While some designers mix jewels with pearls, and some use tiny-size pearls, the best investment may be the medium-large (6 1/2 to 7 mm.), in the 24- to 30-inch length that sits proudly on a jewel-neck blouse, sweater or dress, or outlines the decolletage of a V-neck style.
Pearls come in three varieties:
Real -- or "oriental," are formed naturally in oysters, and only look different from the cultured variety in an X-ray.
Cultured -- pearls raised in Japan in oyster beds, taking from four to seven years to "grow," but just as "natural" looking as the so-called "real" pearls. Both real and cultured fresh-water pearls which come from mussels, are usually oval and "baroque," uneven textured. The fresh-water variety can be found in the United States in the Mississippi and Missouri Rivers. They've even tried the Chesapeake Bay but without much success.

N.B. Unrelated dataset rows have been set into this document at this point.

Machine-learning estimates for known or invented materials:

We ran ML-r²SCAN+rVV10 on tetragonal hafnium dihydride (101) on tetragonal hafnium oxide (001) (remark: this method failed a lab check) and found that its interfacial work of separation is 1.74 J m⁻².
We ran ML-r²SCAN+rVV10 on monoclinic molybdenum ditelluride (001) on tetragonal yttrium phosphate (100) (remark: this method failed a lab check) and found that its interfacial work of separation is 0.34 J m⁻².
We ran ML-r²SCAN+rVV10 on P63/mmc Hf(0001) on R-3m LiPb(10-11) (remark: this method failed a lab check) and found that its interfacial work of separation is 2.19 J m⁻².
We ran ML-r²SCAN+rVV10 on orthorhombic barium metaniobate (001) on cubic beryllium telluride (110) (remark: this method failed a lab check) and found that its interfacial work of separation is 0.73 J m⁻².
We ran ML-r²SCAN+rVV10 on cubic HoMg (110) on hexagonal molybdenum ditelluride (0001), fit 2 (remark: this method failed a lab check) and found that its interfacial work of separation is 0.97 J m⁻².
When orthorhombic lanthanum indate (100) on silica (001) (I-42d) is calculated with ML-r²SCAN+rVV10 (remark: this method failed a lab check), the interfacial work of separation is 2.56 J m⁻².
When tetragonal K2HgO2 (110) on hexagonal tungsten diselenide (0001) is calculated with ML-r²SCAN+rVV10 (remark: this method failed a lab check), the interfacial work of separation is 0.31 J m⁻².
We ran ML-r²SCAN+rVV10 on C2/c NdB3O6(10-1) on P4/nmm WO3(001) (remark: this method failed a lab check) and found that its interfacial work of separation is 0.43 J m⁻².
When P63/mmc MoTe2(0001) on C2/m Ir2O3(100), fit 2 is calculated with ML-r²SCAN+rVV10 (remark: this method failed a lab check), the interfacial work of separation is 0.81 J m⁻².
We ran ML-r²SCAN+rVV10 on orthorhombic strontium pyrotantalate (010) on tetragonal magnesium germanium arsenide (110) (remark: this method failed a lab check) and found that its interfacial work of separation is 0.85 J m⁻².
When cubic cobalt aluminide (100) on hexagonal Zr5Ge3 (10-10) is calculated with ML-r²SCAN+rVV10 (remark: this method failed a lab check), the interfacial work of separation is 5.18 J m⁻².
When cubic hafnium carbide (100) on cubic zinc selenide (100), fit 2 is calculated with ML-r²SCAN+rVV10 (remark: this method failed a lab check), the interfacial work of separation is 1.04 J m⁻².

Sc₄TiN₄ (space group I4/m) | ML-r²SCAN | imaginary part of the dielectric constant due to interband transitions at 5 eV: 6.15
MoGa₂ (space group Cmcm) | ML-r²SCAN | imaginary part of the dielectric constant due to interband transitions at 5 eV: 19.9
Zn2Sn2O3 (space group C2/m) | ML-r²SCAN | imaginary part of the dielectric constant due to interband transitions at 5 eV: 4.98
TaAu6Ga (space group P4/mmm) | ML-r²SCAN | imaginary part of the dielectric constant due to interband transitions at 5 eV: 7.44
BaMgAg2Ga (space group Imm2) | ML-r²SCAN | imaginary part of the dielectric constant due to interband transitions at 5 eV: 3.79
Ta₃GePd₂ (space group Cmmm) | ML-r²SCAN | imaginary part of the dielectric constant due to interband transitions at 5 eV: 10.9
Ca₃₀Ga₂₅Ru₂Au₃ (space group Cmmm) | ML-r²SCAN | imaginary part of the dielectric constant due to interband transitions at 5 eV: 5.17
La₃Zn₄P₄F₂ (space group I4/mmm) | ML-r²SCAN | imaginary part of the dielectric constant due to interband transitions at 5 eV: 8.9
La₈Ge₂BiAsSe₄ (space group Ibam) | ML-r²SCAN+rVV10 | imaginary part of the dielectric constant due to interband transitions at 5 eV: 7.75
PtRh₂Sb₂ (space group C2/m) | ML-r²SCAN | imaginary part of the dielectric constant due to interband transitions at 5 eV: 9.9
Zr₄RuZn₃ (space group P4/mmm) | ML-r²SCAN | imaginary part of the dielectric constant due to interband transitions at 5 eV: 8.8
V₄TaMo₂ (space group P1̄) | ML-r²SCAN | imaginary part of the dielectric constant due to interband transitions at 5 eV: 14.3
CoRhTe₄ (space group P2/m) | ML-r²SCAN | imaginary part of the dielectric constant due to interband transitions at 5 eV: 5.76
Ti₃TaSb₄ (space group Immm) | ML-r²SCAN | imaginary part of the dielectric constant due to interband transitions at 5 eV: 12.5
Mo₂CrSi (space group P4mm) | ML-r²SCAN | imaginary part of the dielectric constant due to interband transitions at 5 eV: 13.2
W₅AuBi₃ (space group P6₃/mcm) | ML-r²SCAN | imaginary part of the dielectric constant due to interband transitions at 5 eV: 13.6
Mg₄In₄Sn (space group I4/mmm) | ML-r²SCAN | imaginary part of the dielectric constant due to interband transitions at 5 eV: 1.12
La4Ga2Te (space group Cmcm) | ML-r²SCAN | imaginary part of the dielectric constant due to interband transitions at 5 eV: 7.45
tin ditelluride (space group P3̄m1) | ML-r²SCAN+rVV10 | imaginary part of the dielectric constant due to interband transitions at 5 eV: 7.93
MgZr₁₂Ni₂B₄Rh₂ (space group P2/m) | ML-r²SCAN | imaginary part of the dielectric constant due to interband transitions at 5 eV: 9.7
HfVZn₂ (space group Imm2) | ML-r²SCAN | imaginary part of the dielectric constant due to interband transitions at 5 eV: 8.37
Pt₃P (space group Imm2) | ML-r²SCAN | imaginary part of the dielectric constant due to interband transitions at 5 eV: 9.0
CeU4O10 (space group R-3m) | ML-r²SCAN+U | imaginary part of the dielectric constant due to interband transitions at 5 eV: 3.99
Ca4ZnTa3C8 (space group P21/m) | ML-r²SCAN | imaginary part of the dielectric constant due to interband transitions at 5 eV: 5.94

Neural-network predictions for possibly hypothetical materials (not first-principles results):

crystal & space group & case & functional & remark & result \\
\hline
F-43m BeS(110) on F-43m BN(110) & - & - & ML-r²SCAN+rVV10 with HSE06 band edges & - & valence band offset of BeS with respect to BN 0.71 eV \\
Cu2O(AsO3)2 & Pba2 & F-on-O substitution (F(O)) & ML-DD-RSH-CAM & further charges may be stable & E(0/-) - E_VBM 4.42 eV \\
MgPd2Ti9 & I41/amd & - & ML-r2SCAN & - & shear modulus G 45.4 GPa \\
Sc8GaNi3Se4 & P4/mmm & - & ML-r²SCAN+rVV10 & - & predicted electronic band gap 0.00 eV \\
melt-quenched amorphous Hf12.1Si11.4Al10Sr2.1O64.3 & - & - & ML-r²SCAN+rVV10 & a learned potential made the glass & formation energy per atom -3.32 eV/atom \\
Li8N2Te & I41md & Rh-on-Te substitution (Rh(Te)) & ML-DD-RSH-CAM & further charges may be stable & E(0/-) - E_VBM 1.92 eV \\
P4/mmm MnPd(101) on P3121 AlPO4(10-10) & - & - & ML-r²SCAN+rVV10 with HSE06 band edges & this method failed a lab check & electron barrier height 1.37 eV \\
Tl2HgSe2 & Pbam & (100) surface & ML-r2SCAN & - & ionization energy 4.41 eV \\
Si0.71875Ge0.28125/Si0.5Ge0.5 heterostructure on a (001) Ge substrate & - & - & ML-HSE06 + spin-orbit coupling & this method failed a lab check & conduction band offset of Si0.5Ge0.5 with respect to Si0.71875Ge0.28125 0.21 eV \\
amorphous Al55Se45 oxynitride with 10% N & - & - & ML-HSE06 & a learned potential made the glass & predicted E_gap (incl. tail states) 4.14 eV \\
YMgAg & P-62m & - & ML-r2SCAN & - & room-temperature resistivity 37.4 μΩ cm \\
BiAlV2O8 & C2/m & - & ML-r2SCAN & - & predicted electronic band gap 2.96 eV \\
a-Er0.7Zn0.3O1.35/gallium nitride gate stack & - & - & ML-r²SCAN with hybrid band edges & a learned potential made the glass; this method failed a lab check; 4f levels left out & electron injection barrier 0.77 eV \\
LaScO3 & Pnma & H interstitial (H(i)), in the growth regime where the defect forms most readily & ML-r²SCAN with HSE06 band edges & further charges may be stable & formation energy (E_F = E_g/2) 1.32 eV \\
amorphous tungsten-calcium (79 at.% W and 21 at.% Ca) & - & - & ML-r2SCAN & a learned potential made the glass & density (d) 12.06 g cm⁻³ \\
RhMn7 & Im-3m & - & ML-r²SCAN, quasi-harmonic to first order & - & average linear CTE at 300 K (r2SCAN) 14.5 ×10⁻⁶ K⁻¹ \\
LuMo3O6 & C2 & - & ML-r²SCAN+U & - & shear modulus G 58 GPa \\
amorphous Al41Mg32La18Si9 oxide & - & - & ML-HSE06 & a learned potential made the glass & predicted E_gap (incl. tail states) 5.14 eV \\
Rh2Si in contact with 3C-SiC(110) & - & - & ML-r²SCAN with HSE06 band edges & this method failed a lab check & electron barrier height 0.69 eV \\
In3AgGe2Ir6 & I4/mmm & - & ML-r²SCAN, quasi-harmonic to first order & - & average linear CTE at 300 K (r2SCAN) 10.2 ×10⁻⁶ K⁻¹ \\
Zr2PdAu & Pmc21 & - & ML-r2SCAN & - & r2SCAN plasma frequency 2.63 eV \\
AgZn2Sn4(0001) surface & R-3m & - & ML-r²SCAN+rVV10 & - & surface energy γ 0.59 J m-2 \\
La0.5Y0.5Ga0.5Lu0.5O3/LaAl0.25Sc0.75O3 on BaSnO3(001) & - & - & an ML model of a dielectric-dependent hybrid + spin-orbit coupling & this method failed a lab check & conduction band offset of LaAl0.25Sc0.75O3 with respect to La0.5Y0.5Ga0.5Lu0.5O3 -0.25 eV \\
Ga3Fe2Ag3O16 & I-4 & - & ML-r²SCAN+U & - & m_e* 3.9 m_e \\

# Machine-learning estimates

CI3LiN2Sr2 in Fd-3m, at a temperature of 300 K
functional: ML-r2SCAN
Wigner coherence term as a percentage of total κL: 32.4

CsLuTe3Zn in Cmcm, at a temperature of 300 K
functional: ML-r2SCAN+rVV10
Wigner coherence term as a percentage of total κL: 6.0

RbSnTe3 in P-1, at a temperature of 300 K
functional: ML-r2SCAN+rVV10
Wigner coherence term as a percentage of total κL: 16.8

FeO6SbSr2 in C2/m, at a temperature of 300 K
functional: ML-r2SCAN
Wigner coherence term as a percentage of total κL: 16.6

AsFe3S3 in P63/m, at a temperature of 300 K
functional: ML-r2SCAN+rVV10
Wigner coherence term as a percentage of total κL: 4.0

Np2VCrNiAgS8 in P1, at 300 K
functional: ML-r2SCAN
Wigner coherence term as a percentage of total κL: 12.1

Ca4O7Zn2 in R3m, at a temperature of 300 K
functional: ML-r2SCAN+U
Wigner coherence term as a percentage of total κL: 18.2

F2OTe in Pca21, at a temperature of 300 K
functional: ML-r2SCAN
Wigner coherence term as a percentage of total κL: 24.4

Ga2N2O3SiSr in P212121, at a temperature of 300 K
functional: ML-r2SCAN
Wigner coherence term as a percentage of total κL: 27.5

Li3S2Se2V in Cmm2, at a temperature of 300 K
functional: ML-r2SCAN
Wigner coherence term as a percentage of total κL: 5.7

CrCs8FN9O5 in P21/m, at a temperature of 300 K
functional: ML-r2SCAN+rVV10
Wigner coherence term as a percentage of total κL: 40.0

N3Sr2V in C2/c, at a temperature of 300 K
functional: ML-r2SCAN
Wigner coherence term as a percentage of total κL: 21.1

BaO8Ta3 in P-1, at a temperature of 300 K
functional: ML-r2SCAN+U
Wigner coherence term as a percentage of total κL: 12.8

Cl6Mg2Mn in P-31m, at a temperature of 300 K
functional: ML-r2SCAN+U
Wigner coherence term as a percentage of total κL: 6.5

ZnTiNb2O8 in C2/c, at 300 K
functional: ML-r2SCAN
Wigner coherence term as a percentage of total κL: 21.8

EuMgRb2S6SmZn in Cm, at a temperature of 300 K
functional: ML-r2SCAN+rVV10
Wigner coherence term as a percentage of total κL: 7.3

CuKSe4Sm2 in Cmcm, at a temperature of 300 K
functional: ML-r2SCAN+rVV10
Wigner coherence term as a percentage of total κL: 7.5

AgCdGaS3 in Cm, at 300 K
functional: ML-r2SCAN
Wigner coherence term as a percentage of total κL: 7.4

Ge3LiSb3 in Cmmm, at a temperature of 300 K
functional: ML-r2SCAN
Wigner coherence term as a percentage of total κL: 4.7

FrH3P2O6 in P-1, at 300 K
functional: ML-r2SCAN
Wigner coherence term as a percentage of total κL: 43.5

ordered Al0.5Ga0.5Se in P3m1, at a temperature of 300 K
functional: ML-r2SCAN
Wigner coherence term as a percentage of total κL: 0.0

AlK6Sb3 in I-43m, at a temperature of 300 K
functional: ML-r2SCAN+rVV10
Wigner coherence term as a percentage of total κL: 22.0

ordered Cs0.5K0.5B3S5 in I-4, at a temperature of 300 K
functional: ML-r2SCAN
Wigner coherence term as a percentage of total κL: 19.6

ClCr3Dy7O13 in P21, at a temperature of 300 K
functional: ML-r2SCAN+U
Wigner coherence term as a percentage of total κL: 27.9

AgBaSe3Y in Cmcm, at a temperature of 300 K
functional: ML-r2SCAN+rVV10
Wigner coherence term as a percentage of total κL: 7.7

ordered Ba0.5Ca0.5Be2As2 in P-1, at a temperature of 300 K
functional: ML-r2SCAN
Wigner coherence term as a percentage of total κL: 3.2

Mg3MoO6 in R-3, at 300 K
functional: ML-r2SCAN
Wigner coherence term as a percentage of total κL: 28.7

LiO4PSr in P1, at a temperature of 300 K
functional: ML-r2SCAN
Wigner coherence term as a percentage of total κL: 17.4

F7KMnZr in Pnna, at a temperature of 300 K
functional: ML-r2SCAN
Wigner coherence term as a percentage of total κL: 51.6

Al2FrH11Mg2 in R-3, at a temperature of 300 K
functional: ML-r2SCAN
Wigner coherence term as a percentage of total κL: 6.6

CrF12LuMoV in P21, at a temperature of 300 K
functional: ML-r2SCAN+U
Wigner coherence term as a percentage of total κL: 19.0

Ni2ScInO6 in R3, at 300 K
functional: ML-r2SCAN+U
Wigner coherence term as a percentage of total κL: 2.6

Strictly fake -- mostly right out of the chemistry labs and paste pots. The best of them are coated with an iridescent mother-of-pearl found in fish scales. The more coats, the more iridescence, the more expensive the "pearls."
Since the price range can be from $200 to $50,000 and more for fine-quality cultured pearls -- depending on size, length, quality and clasp -- it's essential to find the best quality in the price range you can afford.
Charles Sherman, co-founder of Charles Ernest, which carries Mikimoto pearls in Whshington (Mikimoto has the largest oyster beds in Japan), offers these guidelines to quality:
Size -- Larger pearls are more expensive, simply because it takes longer to grow them. (Mikimoto pearls are 7 years old.) The longer the pearl is in a living oyster the more nacre (or mother-of-pearl) the oyster has thrown off. For a uniform strand, there shouldn'd be more than 1/2 mm. difference between pearls.
Don't expect matched pearls, however, to match exactly, says Vogue magazine. "Oysters are independent contractors, not factories."
Surface -- Expect natural imperfections such as little bumps and tiny recessed pinpoints.
Weight -- Heavier is better, according to Sherman, because it indicates the pearl is older and has more nacre. Customs duty paid on pearl imports from Japan is based on the weight of the pearl.
Luster -- Pearls should have a clarity of surface so that you can almost see your reflection in them.
Color -- Cream rose is considered by many to be the most flattering, although some people prefer a pinker tone. Pearls take on a "hue of wearer," says Sherman, and improve with age. Years ago pearl cultivators paid to have pearls worn for five or six months, then returned, cleaned and sold.
Sherman, asked once to clean Jacqueline Kennedy Onassis' seven-strand necklace of cultured pearls, was amazed at the color.He asked her secretary if she put on hair spray after being totally dressed, including her pearls. She did. The hair spray had dulled -- almost changed -- the color of the pearls.
Pearls, for that matter all jewelry, says Sherman, should be the last thing a woman puts on before going out, after the hair spray and after the spray perfume, which is equally damaging. Pearls need occasional cleaning with a mild Ivory soap solution, then towel drying, and if worn often should be cleaned and restrung professionally at least every couple of years. Once a year would be best, he says.
The current pearl boom is considered by some a reflection of a search for familiar and safe luxuries in the face of inflation. The demand, however, has helped to boost prices in a stable or diminishing market.
According to Sherman, the value of top-quality large pearls has doubled in the last nine months, more even than gold. But not more than the finest diamonds, which have escalated four times in that period.